Everybody comes to Washington.
We get spoiled that way. When I moved here after college graduation, there was a steady progression of visitors through the living room of my first apartment, even before there was a couch for them to sleep on. So I got to see friends from home, high school, and college, many of whom I did not visit where they lived.
Similarly among my priest friends, many of whom I met during seminary or while working in Rome, the number is large of those whose visits I have enjoyed when they found reason to come to our city, but far smaller of the ones whose home or place of assignment was a guiding factor in my decision to visit them. Because here we have Catholic University, the Conference of Bishops, and the annual March for Life, plus other institutions and events, most of the priests I want to see come here sooner or later.

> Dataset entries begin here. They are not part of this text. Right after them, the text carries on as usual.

When the (10-10) surface of CoAg in R-3m (5.4 Å film) is calculated with GGA-PBEsol, the average DOS within approximately ±0.2 eV of the Fermi level is 1.194 states/eV per atom, the spin polarization P close to the Fermi level is -73.24 % and the highest spin magnetic moment among all atomic sites is 1.807 μB.
When the (001) surface of SnC in Fm-3m (11.9 Å film) is calculated with PBE+SOC (remark: doubtful), the average DOS within approximately ±0.2 eV of the Fermi level is 0.374 states/eV per atom.
When a (100) film of Al2Cu (about 9 Å thick) is calculated with GGA-PBEsol, the average DOS within approximately ±0.2 eV of the Fermi level is 0.369 states/eV per atom.
When the (0001) surface of δ-Al3Ni2 in P-3m1 (4.9 Å film) is calculated with DFT-LDA, the average DOS within approximately ±0.2 eV of the Fermi level is 0.342 states/eV per atom.
We ran WC on the (100) facet of TaReSi₄ in C2/m (7.9 Å slab) and found that its average DOS within approximately ±0.2 eV of the Fermi level is 0.572 states/eV per atom.
When the (110) facet of HfTiGe₂Si₂ in F222 (8.7 Å slab) is calculated with DFT-LDA, the average DOS within approximately ±0.2 eV of the Fermi level is 0.544 states/eV per atom.
When the (100) surface of Ni2GeSi in Pmn21 (10.2 Å film) is calculated with GGA-PBEsol, the average DOS within approximately ±0.2 eV of the Fermi level is 0.393 states/eV per atom.
When molybdenum phosphide in P6₃/mmc is calculated with DFT-LDA, the average DOS within approximately ±0.2 eV of the Fermi level is 0.421 states/eV per atom and the mean carrier speed at the Fermi energy is 6.083 10⁵ m/s.
We ran GGA-PBE on a (110) surface slab of cobalt aluminide (~10 Å thick, outermost Al replaced by Pt) and found that its average DOS within approximately ±0.2 eV of the Fermi level is 0.987 states/eV per atom, its spin polarization P close to the Fermi level is -48.66 % and its highest spin magnetic moment among all atomic sites is 1.471 μB.
We ran LDA (VWN) on the (001) facet of Zr₂TaC₂N in I4/mmm (20.5 Å slab) and found that its average DOS within approximately ±0.2 eV of the Fermi level is 0.288 states/eV per atom.
We ran rSCAN on the (001) facet of nickel in Fm3̄m (10.4 Å slab) and found that its average DOS within approximately ±0.2 eV of the Fermi level is 1.228 states/eV per atom, its spin polarization P close to the Fermi level is -77.80 % and its highest spin magnetic moment among all atomic sites is 0.880 μB.
We ran GGA-PBEsol on a (111) film of LiCd (about 8 Å thick) and found that its average DOS within approximately ±0.2 eV of the Fermi level is 0.428 states/eV per atom.
We ran revPBE on the (100) facet of petříčekite (copper diselenide) (5.1 Å slab) and found that its average DOS within approximately ±0.2 eV of the Fermi level is 0.603 states/eV per atom.
When the (11-20) surface of SrLa in P-6m2 (11.6 Å film) is calculated with PBE+D3(BJ), the average DOS within approximately ±0.2 eV of the Fermi level is 1.911 states/eV per atom.
We ran GGA-PBEsol on the (100) facet of rutile rhodium dioxide (11.2 Å slab) and found that its average DOS within approximately ±0.2 eV of the Fermi level is 0.839 states/eV per atom.
When the (100) facet of TiTaGeSi₃ in C2 (4.2 Å slab) is calculated with AM05, the average DOS within approximately ±0.2 eV of the Fermi level is 0.443 states/eV per atom.
When the (110) surface of B2 ScAl in Pm-3m (16.6 Å film) is calculated with WC, the average DOS within approximately ±0.2 eV of the Fermi level is 0.563 states/eV per atom.
We ran PBE+D3(BJ) on the (110) facet of SrAg₂ in Imma (8.2 Å slab) and found that its average DOS within approximately ±0.2 eV of the Fermi level is 0.487 states/eV per atom.
When the (100) facet of TiW in Cmmm (6.3 Å slab) is calculated with r2SCAN meta-GGA, the average DOS within approximately ±0.2 eV of the Fermi level is 1.601 states/eV per atom.
We ran r2SCAN meta-GGA on a (110) surface slab of MnZnS₂ (thickness ≈ 7 Å, indexed as {100} in the underlying cubic cell, Sn substituted for the outermost Mn) and found that its average DOS within approximately ±0.2 eV of the Fermi level is 0.104 states/eV per atom and its highest spin magnetic moment among all atomic sites is 4.083 μB.
When Sn₄Ge₃ in C2/m is calculated with optB88-vdW, the average DOS within approximately ±0.2 eV of the Fermi level is 0.458 states/eV per atom.
When the (112̄0) facet of HfZrC₂ in P6̄m2 (10.0 Å slab) is calculated with GGA-PBEsol, the average DOS within approximately ±0.2 eV of the Fermi level is 0.393 states/eV per atom.
When the (100) facet of TiGaSb in Fdd2 (3.9 Å slab) is calculated with GGA-PBEsol, the average DOS within approximately ±0.2 eV of the Fermi level is 0.653 states/eV per atom.
When the (111) facet of δ-titanium hydride in Fm3̄m (12.8 Å slab) is calculated with optB88-vdW, the average DOS within approximately ±0.2 eV of the Fermi level is 0.723 states/eV per atom.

This has been a great joy to me, especially since my local roots are thin to nonexistent. I know a lot of folks in our parish routinely run into high school classmates at the grocery store or ball game, and have family whose distance away is measured in parishes, rather than states or even time zones, as mine are. It means I have to work a little harder to stay in touch. But an awful lot of that work is done for me by the city in which I live, which gives lots of reasons for those folks to be, at least briefly, within dinner distance.
The Pope came to Washington this week. Of course he did – isn’t that what the Pope does? It certainly has become the expectation in the few short decades since John Paul II’s historic visit in 1979, the first ever. When Benedict XVI came here three years into his pontificate, it seemed a natural thing for him to do as a “beginning” Pope. So last year when Pope Francis announced that he would be attending the World Meeting of Families in Philadelphia, almost everybody seemed to expect it as the most natural thing in the world that he, too, would pay a call on our nation’s capital, its leaders, and us – its people.
Coming precisely according to these expectations, and so soon – seven years! – after the last papal visit, this could hardly be considered a surprise. Nonetheless, even for a city so accustomed to visiting dignitaries and big events, as well as the opportunities and inconveniences they bring, this one tested us. And even hardened as we are to celebrities and power players in our midst, Washingtonians manage to get pretty excited about the Pope being here.
This combination of experience with the ability to get excited makes us metro-Washingtonians pretty good hosts, whether for our college roommate accompanying his kids on a school trip, or for the Successor of Peter himself.
Because the Pope came to Washington, I got to see friends and acquaintances whom I would otherwise not. One of the priests who came from the Vatican to assist the Holy Father’s Master of Ceremonies is a friend and classmate. Of course, there was not much time for a visit, but we did enjoy working together during the Mass and its rehearsals. Priest friends here for the Papal visit from North Carolina, Florida, and Alabama made time for us to get together. And two priests whom I had not seen since seminary made contact too, one to stay in our rectory, one for help with a ticket.
Of course I was pleased, but not surprised, because sooner or later, if even only to see the Pope, everybody comes to Washington.